(Work instruction) As the answer, give every line of the records that includes the word "polycrystalline".

(Records for this task)
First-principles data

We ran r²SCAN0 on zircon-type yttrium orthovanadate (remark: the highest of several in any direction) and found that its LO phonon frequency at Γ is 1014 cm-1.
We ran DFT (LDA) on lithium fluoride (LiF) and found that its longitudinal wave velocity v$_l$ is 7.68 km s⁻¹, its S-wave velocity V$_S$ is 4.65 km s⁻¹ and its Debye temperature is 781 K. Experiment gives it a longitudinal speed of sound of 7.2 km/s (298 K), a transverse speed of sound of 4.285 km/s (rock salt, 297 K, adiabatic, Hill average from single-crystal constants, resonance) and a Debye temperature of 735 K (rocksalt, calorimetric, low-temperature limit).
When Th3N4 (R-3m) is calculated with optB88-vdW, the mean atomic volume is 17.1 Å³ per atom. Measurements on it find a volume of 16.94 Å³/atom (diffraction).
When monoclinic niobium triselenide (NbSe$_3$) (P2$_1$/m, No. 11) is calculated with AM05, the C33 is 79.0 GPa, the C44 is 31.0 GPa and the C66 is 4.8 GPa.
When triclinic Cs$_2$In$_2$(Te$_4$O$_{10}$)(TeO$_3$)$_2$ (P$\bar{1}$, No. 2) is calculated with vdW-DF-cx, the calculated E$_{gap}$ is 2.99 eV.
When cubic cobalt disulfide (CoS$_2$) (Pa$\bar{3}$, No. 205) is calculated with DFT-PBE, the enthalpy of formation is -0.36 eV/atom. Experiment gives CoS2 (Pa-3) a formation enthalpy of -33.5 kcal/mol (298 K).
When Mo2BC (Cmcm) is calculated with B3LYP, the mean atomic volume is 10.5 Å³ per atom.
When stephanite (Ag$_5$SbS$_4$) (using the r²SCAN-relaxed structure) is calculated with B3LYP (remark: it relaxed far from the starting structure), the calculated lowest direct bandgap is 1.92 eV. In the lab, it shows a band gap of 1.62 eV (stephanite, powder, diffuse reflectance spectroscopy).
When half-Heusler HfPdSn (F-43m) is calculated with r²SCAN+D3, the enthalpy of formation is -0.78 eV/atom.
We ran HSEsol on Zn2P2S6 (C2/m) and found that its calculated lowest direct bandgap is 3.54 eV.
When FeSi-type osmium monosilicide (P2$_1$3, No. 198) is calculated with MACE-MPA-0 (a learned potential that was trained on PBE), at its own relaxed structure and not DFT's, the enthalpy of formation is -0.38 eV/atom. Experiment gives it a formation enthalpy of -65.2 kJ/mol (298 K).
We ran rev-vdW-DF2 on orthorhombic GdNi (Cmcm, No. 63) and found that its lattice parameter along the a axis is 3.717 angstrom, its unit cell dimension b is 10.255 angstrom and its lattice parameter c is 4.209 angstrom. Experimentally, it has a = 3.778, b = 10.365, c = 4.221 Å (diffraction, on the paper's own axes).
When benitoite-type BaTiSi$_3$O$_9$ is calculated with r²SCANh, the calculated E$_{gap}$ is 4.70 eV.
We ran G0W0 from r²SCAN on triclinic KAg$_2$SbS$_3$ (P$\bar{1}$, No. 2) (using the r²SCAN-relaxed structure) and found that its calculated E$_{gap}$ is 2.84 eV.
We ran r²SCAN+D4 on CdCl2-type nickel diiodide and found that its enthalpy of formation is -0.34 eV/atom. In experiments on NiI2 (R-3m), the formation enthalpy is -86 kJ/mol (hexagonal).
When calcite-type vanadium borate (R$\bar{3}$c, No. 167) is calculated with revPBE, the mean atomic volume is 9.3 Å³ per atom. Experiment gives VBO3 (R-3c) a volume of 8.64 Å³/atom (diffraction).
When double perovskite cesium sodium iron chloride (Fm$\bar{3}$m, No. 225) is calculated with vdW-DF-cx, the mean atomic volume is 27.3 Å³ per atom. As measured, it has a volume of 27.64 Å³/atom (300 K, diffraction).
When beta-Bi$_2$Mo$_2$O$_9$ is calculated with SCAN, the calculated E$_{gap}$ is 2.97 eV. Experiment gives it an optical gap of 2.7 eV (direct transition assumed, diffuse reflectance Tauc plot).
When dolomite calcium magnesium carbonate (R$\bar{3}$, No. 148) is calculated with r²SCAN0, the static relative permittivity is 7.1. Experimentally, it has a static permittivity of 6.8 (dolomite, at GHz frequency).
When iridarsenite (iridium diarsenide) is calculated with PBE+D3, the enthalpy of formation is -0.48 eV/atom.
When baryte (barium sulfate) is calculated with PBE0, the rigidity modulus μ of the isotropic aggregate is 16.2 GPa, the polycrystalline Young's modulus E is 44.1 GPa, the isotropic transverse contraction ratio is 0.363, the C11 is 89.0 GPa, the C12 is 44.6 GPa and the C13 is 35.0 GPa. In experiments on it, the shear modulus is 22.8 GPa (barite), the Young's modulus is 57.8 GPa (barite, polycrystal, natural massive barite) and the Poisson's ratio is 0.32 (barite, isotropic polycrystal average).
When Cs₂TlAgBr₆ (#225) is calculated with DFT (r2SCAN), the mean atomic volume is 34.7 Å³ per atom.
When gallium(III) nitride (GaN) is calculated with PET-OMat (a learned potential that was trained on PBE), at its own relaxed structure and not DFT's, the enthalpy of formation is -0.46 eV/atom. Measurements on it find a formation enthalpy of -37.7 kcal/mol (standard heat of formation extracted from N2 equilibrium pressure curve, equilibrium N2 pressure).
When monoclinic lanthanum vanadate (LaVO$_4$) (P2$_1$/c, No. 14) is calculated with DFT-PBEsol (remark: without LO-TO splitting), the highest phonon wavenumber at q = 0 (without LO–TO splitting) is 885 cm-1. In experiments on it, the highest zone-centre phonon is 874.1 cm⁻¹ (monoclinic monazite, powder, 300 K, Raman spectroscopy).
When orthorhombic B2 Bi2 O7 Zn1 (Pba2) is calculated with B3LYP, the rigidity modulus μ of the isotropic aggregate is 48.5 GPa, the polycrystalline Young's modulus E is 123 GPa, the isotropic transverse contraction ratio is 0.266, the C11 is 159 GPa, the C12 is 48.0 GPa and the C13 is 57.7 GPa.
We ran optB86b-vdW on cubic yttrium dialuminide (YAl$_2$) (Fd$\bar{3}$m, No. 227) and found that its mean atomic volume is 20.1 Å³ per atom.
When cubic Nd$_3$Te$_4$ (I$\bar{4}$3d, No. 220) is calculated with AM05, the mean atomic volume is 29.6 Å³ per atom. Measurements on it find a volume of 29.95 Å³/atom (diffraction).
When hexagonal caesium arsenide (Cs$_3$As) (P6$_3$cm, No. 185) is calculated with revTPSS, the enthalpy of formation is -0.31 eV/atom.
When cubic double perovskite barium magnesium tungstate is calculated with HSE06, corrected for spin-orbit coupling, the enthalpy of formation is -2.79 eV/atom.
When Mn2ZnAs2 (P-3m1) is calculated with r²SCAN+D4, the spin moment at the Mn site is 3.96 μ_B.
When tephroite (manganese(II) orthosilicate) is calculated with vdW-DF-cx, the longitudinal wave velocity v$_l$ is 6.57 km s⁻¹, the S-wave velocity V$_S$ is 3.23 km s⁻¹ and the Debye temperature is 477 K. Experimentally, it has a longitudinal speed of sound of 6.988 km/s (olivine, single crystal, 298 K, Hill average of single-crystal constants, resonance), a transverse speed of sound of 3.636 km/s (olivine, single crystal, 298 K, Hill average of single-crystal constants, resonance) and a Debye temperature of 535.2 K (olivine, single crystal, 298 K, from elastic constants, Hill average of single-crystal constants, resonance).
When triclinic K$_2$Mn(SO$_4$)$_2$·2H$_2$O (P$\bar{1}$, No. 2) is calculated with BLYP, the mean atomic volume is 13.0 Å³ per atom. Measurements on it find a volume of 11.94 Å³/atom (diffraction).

(Solution for this problem)
When baryte (barium sulfate) is calculated with PBE0, the rigidity modulus μ of the isotropic aggregate is 16.2 GPa, the polycrystalline Young's modulus E is 44.1 GPa, the isotropic transverse contraction ratio is 0.363, the C11 is 89.0 GPa, the C12 is 44.6 GPa and the C13 is 35.0 GPa. In experiments on it, the shear modulus is 22.8 GPa (barite), the Young's modulus is 57.8 GPa (barite, polycrystal, natural massive barite) and the Poisson's ratio is 0.32 (barite, isotropic polycrystal average).
When orthorhombic B2 Bi2 O7 Zn1 (Pba2) is calculated with B3LYP, the rigidity modulus μ of the isotropic aggregate is 48.5 GPa, the polycrystalline Young's modulus E is 123 GPa, the isotropic transverse contraction ratio is 0.266, the C11 is 159 GPa, the C12 is 48.0 GPa and the C13 is 57.7 GPa.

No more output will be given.